Well now!
Try to sit beside a pianist playing nice calm music on the piano, you will guaranted never hear anything coming from blacknes. The sound comes from the piano, which is never really silent, and from yours and his breathing, heartbeat and moves.
And when recorded simply and nonprocessed and played back, the same should be the case. But electronics do have certain selfnoise, but that can easily be listened down through. The point about the blackness is actually, that most of the selfnoise goes away together with all signals below it, and that because of capacities present at the output of the amplifier, either as cable capacitance or as output device capacitance. This is a law of nature, since any capacitor has to be charged before any conductance is present.
You can experience this phenomenon taken to the extreme i.e. Linsley Hood´s class A amp or i.e. the british made Sudgen single ended class A amps.
They all feature a large capacitor in the output, because of their single ended design.

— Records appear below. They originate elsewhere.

1. HfSi(210)–Mo(110) interface: ML-r2SCAN+rVV10 (remark: this method failed a lab check) work of separation 4.09 J/m²
2. Cu₂NaSTeTl (Pmmn), (001) face: ML-r2SCAN meta-GGA surface energy 0.14 J/m2
3. C2/m Ni3Sn4(001) on Fm-3m Cs2ZrCl6(100): ML-r2SCAN+rVV10 with HSE06 band edges (remark: this method failed a lab check) electron barrier 1.40 eV
4. ordered BeSe₀.₇₅S₀.₂₅ (Pmn2₁): ML-r2SCAN meta-GGA (remark: without LO-TO splitting) top optical phonon 627 cm-1
5. GeMoS₂ (Fm-3m), neutral sulfur vacancy (V_S), μ_S at the S-rich limit: ML-r2SCAN meta-GGA defect formation energy 2.09 eV
6. CdHgS₃Zn (Imm2): ML-r2SCAN+rVV10 predicted band gap 1.04 eV
7. KBr(110)–Ce(111) interface: ML-r2SCAN+rVV10 with HSE06 band edges electron barrier 1.09 eV
8. AgNbO₃ (Amm2): ML-r2SCAN+rVV10 predicted band gap 1.78 eV
9. MnPt(101) (P4/mmm)/NaCl(100) (Fm-3m) interface: ML-r2SCAN+rVV10 with HSE06 band edges (remark: this method failed a lab check) electron barrier 2.70 eV
10. amorphous S52As11Se37: ML-r2SCAN+rVV10 (remark: a learned potential made the glass) density 3.12 g/cm³
11. amorphous As53Sc47 oxynitride with 36% N: ML-HSE06 hybrid DFT (remark: a learned potential made the glass) predicted gap with tail states 3.56 eV
12. O₄PbRb₄ (P2₁/c), (100) face, from the bulk band edges: ML-r2SCAN+rVV10 ionization energy 3.41 eV
13. F₆GaMgMn (P4₂nm): ML-r2SCAN+U mean electron mass 0.62 m_e
14. ordered Hf₀.₅Zr₀.₅InPd₆ (P-3m1), (10-10) face: ML-r2SCAN meta-GGA surface energy 1.65 J/m2
15. ML PbI₂ on a Pd(110) electrode: ML-r2SCAN+rVV10 unrelaxed work of separation 1.54 J/m²
16. HoAs(100) (Fm-3m)/MgB₇(010) (Imma) interface, fit 3: ML-r2SCAN+rVV10 with HSE06 band edges (remark: this method failed a lab check; 4f levels left out) electron barrier 1.17 eV
17. CaSn2S3 (P-3m1), S migration by the vacancy mechanism, charge: 2, path: the easiest: ML-r2SCAN+rVV10 on a learned potential's paths migration barrier 1.00 eV
18. amorphous Co70Ta20Fe10: ML-r2SCAN meta-GGA (remark: a learned potential made the glass) density 11.21 g/cm³
19. Ir(001) on HfGeO4(001) (scheelite structure): ML-r2SCAN+rVV10 (remark: this method failed a lab check) work of separation 1.63 J/m²
20. Fe₄Nb₂O₉ (Cc): ML-r2SCAN+U electronic permittivity 5.58
21. Al3Mo3C2O6 (P-31m): ML-r2SCAN+rVV10 energy of formation -2.06 eV/atom
22. AlAsSi₂ (I-42d), (102) face, from the bulk band edges: ML-HSE06 hybrid DFT ionization energy 5.40 eV
23. InAs/In0.625Ga0.375As0.125P0.875 on InAs(001): ML-HSE06 + SOC (remark: this method failed a lab check) hole barrier from the first layer into the second 0.05 eV
24. P4/mmm TaRu(101) on Fm-3m LiI(100): ML-r2SCAN+rVV10 with HSE06 band edges (remark: this method failed a lab check) electron barrier 2.06 eV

Btw. when dynamics is taken to the extreme, i.e. 100 dB or so, there will never be any quietnes present at all. Try to put on a track attenuated i.e. -80dB, you will hardly hear anything, unless you hold your breath or turn your volume up way beyound the normal 0dB FS clipping point.
The black background is simply a trick invented to make one believe the dynamics are extended, when they are not. It is induced by gear, and it also is a non fidelity characteristic, which just happen to have been modern at a time.
Used with tube gear they might prove useable, because output transformers always suffers from hysteresis, which takes away low level information anyway, and the selfnoise is somewhat higher than on SS gear, but I did never try this out.